Now, rereading this thread, I started to wonder
what causes Orcs to be evil. My own thoughts and many replies here suggest that this evil is caused by Morgoth. Now, would Eru have been able to undo this Evil? Or to "cure" it by giving Orcs
Fëar? I think he would. No we know he didn't want to mess with Valar's or Melkor's business. But isn't it quite outrageous of him to leave a whole race to suffer from inherent evil just because of his principle of not interfering? I mean, he gave souls to Aulë's Dwarves. Why didn't he treat Melkor's Orcs differently?
Now I know Melkor had forsaken Eru and not merely rebelled against him like Aulë - and he was "evil" while Aulë was not. Thus it would make sense that Eru would "favour" Aulë's creations and not Melkor's. Yet did he ever think of orcs? Did he ever pity them, tormented poor Elves and their children, and thereby his children as well, eh? Do Dwarves have any more right to souls than Orcs? Wasn't Eru unfair here?

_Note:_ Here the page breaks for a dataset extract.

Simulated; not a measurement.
{"series": "Clusters of 6 atoms on bare β-Si₃N₄(0001)", "what_changes": "the metal", "about": "These values are gathered from the members' own records, and the series may have further members that aren't given here. A pair of members is compared in the methods that have both. The methods disagree on it if two put it in opposite orders, each by more than any stated margin, and it's otherwise too close to tell if one is within that margin. Signs are counted likewise. A percentage is null where the mean size is within the margin. Agreement between methods doesn't show that they're right.", "quantities": [{"quantity": "heaped less flat, for the whole cluster (positive if flat is lower), in eV", "methods_and_checks": ["Slab DFT in our DFT code, on the lowest flat and heaped clusters that a search with learned potentials and DFT found. Each semilocal method relaxed those, and any hybrid's or VASP's values are single points. A positive binding is a gain. A cluster is heaped if an atom sits on top of others, or stands over 1.2 Å above one and clearly further from the slab, so an upright one counts. Any other is called flat, and can be tilted, puckered or even three-dimensional. Either may be a saddle. This method missed our own marks against measurements. In r²SCAN+rVV10, dimers' binding on metals had a median error of 47% (0.09 eV; always guessing the measured median gives 34%), too strong in 6 of 14, with the right sign in 10 of 11 changes over 0.1 eV. Lone atoms' binding, nearly all on metals, had a median error of 26% (0.53 eV; always guessing the measured median gives 15%), too strong in 21 of 26, with the right sign in 48 of 62 changes over 0.1 eV. Whether the flat cluster of six is the lower gave the observed wetting in 50 of 59 pairs, and wrongly said 'wets' in 9 and 'does not wet' in 0, while guessing that metals alone are wetted gets 50. No nitride, silica or passivated face was among these."], "members": [{"member": "Ag", "note": "Its flat form's atoms differ in height by 0.8 Å, so that form isn't a level layer.", "r²SCAN+rVV10": 0.14, "PBEsol": -0.2, "rev-vdW-DF2": -0.07, "HSE06+D3(BJ)": 0.24}, {"member": "Al", "note": "Its flat form's atoms differ in height by 0.8 Å, so that form isn't a level layer. Its own record lists doubts.", "r²SCAN+rVV10": 0.68, "PBEsol": 0.68, "rev-vdW-DF2": 0.63, "HSE06+D3(BJ)": 0.71}, {"member": "Au", "note": "Its flat form's atoms differ in height by 1.5 Å, so that form isn't a level layer.", "r²SCAN+rVV10": -0.22, "PBEsol": -0.13, "rev-vdW-DF2": -0.17, "HSE06+D3(BJ)": -0.22}, {"member": "Co", "note": "Its heaped form reaches 1.3 Å deeper than the flat one, into the surface or a hollow of it, and so isn't a mound on top. Its own record lists doubts.", "r²SCAN+rVV10": 1.01, "PBEsol": 0.85, "rev-vdW-DF2": 0.99, "HSE06+D3(BJ)": 1.28}, {"member": "Cu", "note": "Its own record lists doubts.", "r²SCAN+rVV10": 0.08, "PBEsol": 0.11, "rev-vdW-DF2": -0.03, "HSE06+D3(BJ)": 0.28}, {"member": "Ir", "note": "Its own record lists doubts.", "r²SCAN+rVV10": 0.21, "PBEsol": -0.02, "rev-vdW-DF2": 0.01, "HSE06+D3(BJ)": 0.88}, {"member": "Mo", "note": "Its flat form's atoms differ in height by 0.9 Å, so that form isn't a level layer. Its heaped form reaches 1.3 Å deeper than the flat one, into the surface or a hollow of it, and so isn't a mound on top. Its own record lists doubts.", "r²SCAN+rVV10": 0.64, "HSE06+D3(BJ)": 0.79}, {"member": "Ni", "note": "Its own record lists doubts.", "r²SCAN+rVV10": 0.75, "PBEsol": 0.77, "rev-vdW-DF2": 0.59, "HSE06+D3(BJ)": 0.84}, {"member": "Pt", "note": "Its flat form's atoms differ in height by 1.2 Å, so that form isn't a level layer. Its own record lists doubts.", "r²SCAN+rVV10": 1.14, "PBEsol": 1.08, "rev-vdW-DF2": 1.15, "HSE06+D3(BJ)": 1.43}, {"member": "Rh", "note": "Its own record lists doubts.", "r²SCAN+rVV10": 1.16, "PBEsol": 0.9, "rev-vdW-DF2": 0.91, "HSE06+D3(BJ)": 1.34}, {"member": "Ru", "note": "Its own record lists doubts.", "r²SCAN+rVV10": 1.13, "PBEsol": 0.81, "rev-vdW-DF2": 0.65, "HSE06+D3(BJ)": 1.9}, {"member": "W", "note": "Its flat form's atoms differ in height by 1.6 Å, so that form isn't a level layer. Its own record lists doubts.", "r²SCAN+rVV10": -0.47, "PBEsol": -0.55, "rev-vdW-DF2": -0.31, "HSE06+D3(BJ)": -0.65}], "agreement": {"margin": 0.05, "all methods": {"on_each_member's_sign": {"agree": 9, "disagree": 1, "too_close_to_tell": 2}, "on_each_pair's_order": {"agree": 50, "disagree": 9, "too_close_to_tell": 7}}, "HSE06+D3(BJ) against r²SCAN+rVV10": {"on_each_member's_sign": {"agree": 12, "disagree": 0}, "on_each_pair's_order": {"agree": 57, "disagree": 2, "too_close_to_tell": 7}, "mean_difference": 0.214, "mean_absolute_difference_as_percent_of_the_mean_size": 38.4, "mean_absolute_difference_in_changes_between_members_as_percent_of_their_mean_size": 44.9}, "PBEsol against r²SCAN+rVV10": {"on_each_member's_sign": {"agree": 9, "disagree": 1, "too_close_to_tell": 1}, "on_each_pair's_order": {"agree": 46, "disagree": 3, "too_close_to_tell": 6}, "mean_difference": -0.119, "mean_absolute_difference_as_percent_of_the_mean_size": 22.7, "mean_absolute_difference_in_changes_between_members_as_percent_of_their_mean_size": 26.0}, "rev-vdW-DF2 against r²SCAN+rVV10": {"on_each_member's_sign": {"agree": 8, "disagree": 1, "too_close_to_tell": 2}, "on_each_pair's_order": {"agree": 46, "disagree": 2, "too_close_to_tell": 7}, "mean_difference": -0.115, "mean_absolute_difference_as_percent_of_the_mean_size": 24.3, "mean_absolute_difference_in_changes_between_members_as_percent_of_their_mean_size": 29.1}}}, {"quantity": "binding per atom, against lone adatoms, in eV", "methods_and_checks": ["Slab DFT in our DFT code, on the lowest flat and heaped clusters that a search with learned potentials and DFT found. Each semilocal method relaxed those, and any hybrid's or VASP's values are single points. A positive binding is a gain. A cluster is heaped if an atom sits on top of others, or stands over 1.2 Å above one and clearly further from the slab, so an upright one counts. Any other is called flat, and can be tilted, puckered or even three-dimensional. Either may be a saddle. This method missed our own marks against measurements. In r²SCAN+rVV10, dimers' binding on metals had a median error of 47% (0.09 eV; always guessing the measured median gives 34%), too strong in 6 of 14, with the right sign in 10 of 11 changes over 0.1 eV. Lone atoms' binding, nearly all on metals, had a median error of 26% (0.53 eV; always guessing the measured median gives 15%), too strong in 21 of 26, with the right sign in 48 of 62 changes over 0.1 eV. Whether the flat cluster of six is the lower gave the observed wetting in 50 of 59 pairs, and wrongly said 'wets' in 9 and 'does not wet' in 0, while guessing that metals alone are wetted gets 50. No nitride, silica or passivated face was among these."], "members": [{"member": "Ag", "note": "Its flat form's atoms differ in height by 0.8 Å, so that form isn't a level layer.", "r²SCAN+rVV10": 0.24, "PBEsol": 0.3, "rev-vdW-DF2": 0.37, "HSE06+D3(BJ)": 0.28}, {"member": "Al", "note": "Its flat form's atoms differ in height by 0.8 Å, so that form isn't a level layer. Its own record lists doubts.", "r²SCAN+rVV10": -0.66, "PBEsol": -0.32, "rev-vdW-DF2": -0.24, "HSE06+D3(BJ)": -0.5}, {"member": "Au", "note": "Its flat form's atoms differ in height by 1.5 Å, so that form isn't a level layer.", "r²SCAN+rVV10": 0.62, "PBEsol": 0.68, "rev-vdW-DF2": 0.61, "HSE06+D3(BJ)": 0.62}, {"member": "Co", "note": "Its heaped form reaches 1.3 Å deeper than the flat one, into the surface or a hollow of it, and so isn't a mound on top. Its own record lists doubts.", "r²SCAN+rVV10": -0.14, "PBEsol": -0.04, "rev-vdW-DF2": 0.01, "HSE06+D3(BJ)": -0.18}, {"member": "Cu", "note": "Its own record lists doubts.", "r²SCAN+rVV10": 0.16, "PBEsol": 0.22, "rev-vdW-DF2": 0.28, "HSE06+D3(BJ)": 0.21}, {"member": "Ir", "note": "Its own record lists doubts.", "r²SCAN+rVV10": 0.26, "PBEsol": 0.13, "rev-vdW-DF2": 0.25, "HSE06+D3(BJ)": 0.22}, {"member": "Mo", "note": "Its flat form's atoms differ in height by 0.9 Å, so that form isn't a level layer. Its heaped form reaches 1.3 Å deeper than the flat one, into the surface or a hollow of it, and so isn't a mound on top. Its own record lists doubts.", "r²SCAN+rVV10": -0.2, "PBEsol": -0.06, "rev-vdW-DF2": -0.03, "HSE06+D3(BJ)": -0.32}, {"member": "Ni", "note": "Its own record lists doubts.", "r²SCAN+rVV10": 0.04, "PBEsol": -0.08, "rev-vdW-DF2": 0.0, "HSE06+D3(BJ)": -0.04}, {"member": "Pt", "note": "Its flat form's atoms differ in height by 1.2 Å, so that form isn't a level layer. Its own record lists doubts.", "r²SCAN+rVV10": 0.05, "PBEsol": -0.12, "rev-vdW-DF2": 0.0, "HSE06+D3(BJ)": 0.03}, {"member": "Rh", "note": "Its own record lists doubts.", "r²SCAN+rVV10": 0.09, "PBEsol": 0.04, "rev-vdW-DF2": 0.12, "HSE06+D3(BJ)": 0.08}, {"member": "Ru", "note": "Its own record lists doubts.", "r²SCAN+rVV10": 0.12, "PBEsol": 0.23, "rev-vdW-DF2": 0.28, "HSE06+D3(BJ)": -0.05}, {"member": "W", "note": "Its flat form's atoms differ in height by 1.6 Å, so that form isn't a level layer. Its own record lists doubts.", "r²SCAN+rVV10": -0.19, "PBEsol": -0.04, "rev-vdW-DF2": -0.01, "HSE06+D3(BJ)": -0.34}], "agreement": {"margin": 0.04, "all methods": {"on_each_member's_sign": {"agree": 5, "disagree": 2, "too_close_to_tell": 5}, "on_each_pair's_order": {"agree": 48, "disagree": 7, "too_close_to_tell": 11}}, "PBEsol against r²SCAN+rVV10": {"on_each_member's_sign": {"agree": 7, "disagree": 1, "too_close_to_tell": 4}, "on_each_pair's_order": {"agree": 50, "disagree": 5, "too_close_to_tell": 11}, "mean_difference": 0.0458, "mean_absolute_difference_as_percent_of_the_mean_size": 53.8, "mean_absolute_difference_in_changes_between_members_as_percent_of_their_mean_size": 47.2}, "rev-vdW-DF2 against r²SCAN+rVV10": {"on_each_member's_sign": {"agree": 7, "disagree": 0, "too_close_to_tell": 5}, "on_each_pair's_order": {"agree": 50, "disagree": 0, "too_close_to_tell": 16}, "mean_difference": 0.104, "mean_absolute_difference_as_percent_of_the_mean_size": 53.1, "mean_absolute_difference_in_changes_between_members_as_percent_of_their_mean_size": 41.9}, "HSE06+D3(BJ) against r²SCAN+rVV10": {"on_each_member's_sign": {"agree": 9, "disagree": 1, "too_close_to_tell": 2}, "on_each_pair's_order": {"agree": 57, "disagree": 1, "too_close_to_tell": 8}, "mean_difference": -0.0317, "mean_absolute_difference_as_percent_of_the_mean_size": 31.8, "mean_absolute_difference_in_changes_between_members_as_percent_of_their_mean_size": 30.7}}}, {"quantity": "energy per atom over the bulk metal, in eV", "methods_and_checks": ["Slab DFT in our DFT code, on the lowest flat and heaped clusters that a search with learned potentials and DFT found. Each semilocal method relaxed those, and any hybrid's or VASP's values are single points. A positive binding is a gain. A cluster is heaped if an atom sits on top of others, or stands over 1.2 Å above one and clearly further from the slab, so an upright one counts. Any other is called flat, and can be tilted, puckered or even three-dimensional. Either may be a saddle. This method missed our own marks against measurements. In r²SCAN+rVV10, dimers' binding on metals had a median error of 47% (0.09 eV; always guessing the measured median gives 34%), too strong in 6 of 14, with the right sign in 10 of 11 changes over 0.1 eV. Lone atoms' binding, nearly all on metals, had a median error of 26% (0.53 eV; always guessing the measured median gives 15%), too strong in 21 of 26, with the right sign in 48 of 62 changes over 0.1 eV. Whether the flat cluster of six is the lower gave the observed wetting in 50 of 59 pairs, and wrongly said 'wets' in 9 and 'does not wet' in 0, while guessing that metals alone are wetted gets 50. No nitride, silica or passivated face was among these."], "members": [{"member": "Ag", "note": "Its flat form's atoms differ in height by 0.8 Å, so that form isn't a level layer.", "r²SCAN+rVV10": 0.43, "PBEsol": 0.36, "rev-vdW-DF2": 0.33}, {"member": "Al", "note": "Its flat form's atoms differ in height by 0.8 Å, so that form isn't a level layer. Its own record lists doubts.", "r²SCAN+rVV10": -0.78, "PBEsol": -0.74, "rev-vdW-DF2": -0.9}, {"member": "Au", "note": "Its flat form's atoms differ in height by 1.5 Å, so that form isn't a level layer.", "r²SCAN+rVV10": 0.42, "PBEsol": 0.37, "rev-vdW-DF2": 0.28}, {"member": "Co", "note": "Its heaped form reaches 1.3 Å deeper than the flat one, into the surface or a hollow of it, and so isn't a mound on top. Its own record lists doubts.", "r²SCAN+rVV10": 0.44, "PBEsol": 0.74, "rev-vdW-DF2": 0.64}, {"member": "Cu", "note": "Its own record lists doubts.", "r²SCAN+rVV10": 0.3, "PBEsol": 0.25, "rev-vdW-DF2": 0.2}, {"member": "Ir", "note": "Its own record lists doubts.", "r²SCAN+rVV10": 1.31, "PBEsol": 1.38, "rev-vdW-DF2": 1.24}, {"member": "Mo", "note": "Its flat form's atoms differ in height by 0.9 Å, so that form isn't a level layer. Its heaped form reaches 1.3 Å deeper than the flat one, into the surface or a hollow of it, and so isn't a mound on top. Its own record lists doubts.", "r²SCAN+rVV10": 1.08, "PBEsol": 1.16, "rev-vdW-DF2": 1.1}, {"member": "Ni", "note": "Its own record lists doubts.", "r²SCAN+rVV10": 0.35, "PBEsol": 0.42, "rev-vdW-DF2": 0.35}, {"member": "Pt", "note": "Its flat form's atoms differ in height by 1.2 Å, so that form isn't a level layer. Its own record lists doubts.", "r²SCAN+rVV10": 0.47, "PBEsol": 0.45, "rev-vdW-DF2": 0.37}, {"member": "Rh", "note": "Its own record lists doubts.", "r²SCAN+rVV10": 0.65, "PBEsol": 0.76, "rev-vdW-DF2": 0.66}, {"member": "Ru", "note": "Its own record lists doubts.", "r²SCAN+rVV10": 1.24, "PBEsol": 1.41, "rev-vdW-DF2": 1.31}, {"member": "W", "note": "Its flat form's atoms differ in height by 1.6 Å, so that form isn't a level layer. Its own record lists doubts.", "r²SCAN+rVV10": 1.85, "PBEsol": 1.76, "rev-vdW-DF2": 1.69}], "agreement": {"margin": 0.04, "all methods": {"on_each_member's_sign": {"agree": 12, "disagree": 0}, "on_each_pair's_order": {"agree": 56, "disagree": 3, "too_close_to_tell": 7}}, "PBEsol against r²SCAN+rVV10": {"on_each_member's_sign": {"agree": 12, "disagree": 0}, "on_each_pair's_order": {"agree": 56, "disagree": 2, "too_close_to_tell": 8}, "mean_difference": 0.0467, "mean_absolute_difference_as_percent_of_the_mean_size": 12.0, "mean_absolute_difference_in_changes_between_members_as_percent_of_their_mean_size": 17.7}, "rev-vdW-DF2 against r²SCAN+rVV10": {"on_each_member's_sign": {"agree": 12, "disagree": 0}, "on_each_pair's_order": {"agree": 56, "disagree": 2, "too_close_to_tell": 8}, "mean_difference": -0.0408, "mean_absolute_difference_as_percent_of_the_mean_size": 11.7, "mean_absolute_difference_in_changes_between_members_as_percent_of_their_mean_size": 16.0}}}]}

A lot of questions and no answers. Sounds like philosophy.
I like
davem's and
Lal's point about Orcs as such that they can't be compared to humans. Should we take this point a bit further and stop thinking of Orcs as people and merely consider them an aspect of Evil in Tolkien's works?

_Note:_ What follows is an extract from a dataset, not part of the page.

ordered or demixed. Learned potentials quenched them from the melt (NEP89, under 1 GPa, at about 2 and 10 K/ps). The learned PET-MAD-S 1.6 annealed each briefly and kept whichever of 580 or more local disturbances, swaps of unlike atoms among them, lowered it, and r²SCAN relaxed it to about zero stress. Such a glass can still settle further, and a deposited film can be more porous, less pure or crystalline.", "atoms_in_a_cell": {"Si": 72, "W": 36}, "in_r²SCAN_without_spin": {"density_g_cm3": 9.02, "one_cell's_rough_bulk_modulus_GPa": 180, "states_at_the_Fermi_level_per_eV_and_atom": 0.32, "mean_Bader_charges_e": {"Si": -0.1, "W": 0.2}}}, "over_the_hops": {"on_W_sites": {"substitution_energy_eV": {"count": 4, "mean": {"r²SCAN": -0.94, "PBEsol": -0.85, "RPBE": -0.88}, "r²SCAN's_range": [-1.13, -0.72], "r²SCAN's_standard_error": 0.08, "methods'_agreement_beyond_0.05_eV": {"on_each_member's_sign": {"agree": 4, "disagree": 0}, "on_each_pair's_order": {"agree": 4, "disagree": 0, "too_close_to_tell": 2}}}, "binding_to_the_vacancy_eV": {"count": 4, "mean": {"r²SCAN": 0.41, "PBEsol": 0.32, "RPBE": 0.31}, "r²SCAN's_range": [0.04, 0.67], "r²SCAN's_standard_error": 0.13, "methods'_agreement_beyond_0.05_eV": {"on_each_member's_sign": {"agree": 3, "disagree": 0, "too_close_to_tell": 1}, "on_each_pair's_order": {"agree": 5, "disagree": 1}}}, "barrier_eV": {"count": 4, "mean": {"r²SCAN": 1.74, "PBEsol": 1.76, "RPBE": 1.59}, "r²SCAN's_range": [1.22, 2.24], "r²SCAN's_standard_error": 0.21, "methods'_agreement_beyond_0.05_eV": {"on_each_member's_sign": {"agree": 4, "disagree": 0}, "on_each_pair's_order": {"agree": 5, "disagree": 0, "too_close_to_tell": 1}}}, "activation_over_the_host's_own_atom_eV": {"count": 4, "mean": {"r²SCAN": -1.02, "PBEsol": -0.9, "RPBE": -0.95}, "r²SCAN's_range": [-1.19, -0.87], "r²SCAN's_standard_error": 0.08, "methods'_agreement_beyond_0.05_eV": {"on_each_member's_sign": {"agree": 4, "disagree": 0}, "on_each_pair's_order": {"agree": 4, "disagree": 0, "too_close_to_tell": 2}}}}}, "hops": [{"hop": 1, "cell": 1, "between_sites_of": "W", "barrier_eV": {"r²SCAN": 2.24, "PBEsol": 2.08, "RPBE": 1.98}, "end_over_start_eV": {"r²SCAN": 0.83, "PBEsol": 0.73, "RPBE": 0.72}, "substitution_energy_eV": {"r²SCAN": -0.72, "PBEsol": -0.61, "RPBE": -0.61}, "binding_to_the_vacancy_eV": {"r²SCAN": 0.04, "PBEsol": 0.04, "RPBE": 0.06}, "activation_over_the_host's_own_atom_eV": {"r²SCAN": 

0.9996, 0.5677], ["C", 0.6646, 0.1688, 0.5687], ["C", 0.8329, 0.5003, 0.5701], ["C", 0.9979, 0.8358, 0.5688], ["C", 0.9947, 0.3312, 0.5682], ["Si", 0.1656, 0.6661, 0.5285], ["Si", 0.3327, 0.9999, 0.5283], ["Si", 0.1667, 0.1671, 0.5281], ["Si", 0.3334, 0.5003, 0.5283], ["Si", 0.4994, 0.8335, 0.5282], ["Si", 0.5007, 0.3335, 0.529], ["Si", 0.666, 0.6659, 0.5294], ["Si", 0.8328, 0.9997, 0.5283], ["Si", 0.6664, 0.1674, 0.5286], ["Si", 0.833, 0.4998, 0.5292], ["Si", 0.9991, 0.8336, 0.5287], ["Si", 0.9986, 0.3328, 0.5281], ["C", 0.1667, 0.5, 0.5152], ["C", 0.3333, 0.8333, 0.5152], ["C", 0.1667, 1.0, 0.5152], ["C", 0.3333, 0.3333, 0.5152], ["C", 0.5, 0.6667, 0.5152], ["C", 0.5, 0.1667, 0.5152], ["C", 0.6667, 0.5, 0.5152], ["C", 0.8333, 0.8333, 0.5152], ["C", 0.6667, 1.0, 0.5152], ["C", 0.8333, 0.3333, 0.5152], ["C", 0.0, 0.6667, 0.5152], ["C", 0.0, 0.1667, 0.5152], ["Si", 0.1667, 0.5, 0.475], ["Si", 0.3333, 0.8333, 0.475], ["Si", 0.1667, 1.0, 0.475], ["Si", 0.3333, 0.3333, 0.475], ["Si", 0.5, 0.6667, 0.475], ["Si", 0.5, 0.1667, 0.475], ["Si", 0.6667, 0.5, 0.475], ["Si", 0.8333, 0.8333, 0.475], ["Si", 0.6667, 1.0, 0.475], ["Si", 0.8333, 0.3333, 0.475], ["Si", 0.0, 0.6667, 0.475], ["Si", 0.0, 0.1667, 0.475], ["C", 0.1667, 0.6667, 0.4616], ["C", 0.3333, 0.0, 0.4616], ["C", 0.1667, 0.1667, 0.4616], ["C", 0.3333, 0.5, 0.4616], ["C", 0.5, 0.8333, 0.4616], ["C", 0.5, 0.3333, 0.4616], ["C", 0.6667, 0.6667, 0.4616], ["C", 0.8333, 0.0, 0.4616], ["C", 0.6667, 0.1667, 0.4616], ["C", 0.8333, 0.5, 0.4616], ["C", 0.0, 0.8333, 0.4616], ["C", 0.0, 0.3333, 0.4616], ["Si", 0.1667, 0.6667, 0.4215], ["Si", 0.3333, 0.0, 0.4215], ["Si", 0.1667, 0.1667, 0.4215], ["Si", 0.3333, 0.5, 0.4215], ["Si", 0.5, 0.8333, 0.4215], ["Si", 0.5, 0.3333, 0.4215], ["Si", 0.6667, 0.6667,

Now that is an interesting thought, yet I'm not sure I can accept it. What about those glimpses of humanity in Orcs? What about the passage
Hookbill quoted? Does it disprove the theory of orcs merely as an aspect of evil?
I don't know. It could. But it could also hint that even Tolkien's relatively black-and-white world there's no such thing as complete evil. It could be a "proof" that even evil people (=orcs) dream of a simpler life under no evil bosses (even though their concept of simple life and pleasure is morally questionable to us). But yet again, I don't know. Can we reduce a race to the level of a mere aspect of evil? This is the intriguing and troubling nature of Tolkien's works, one that his admirers see, but those who criticise him of writing black-and-white & morally simple fantasy don't.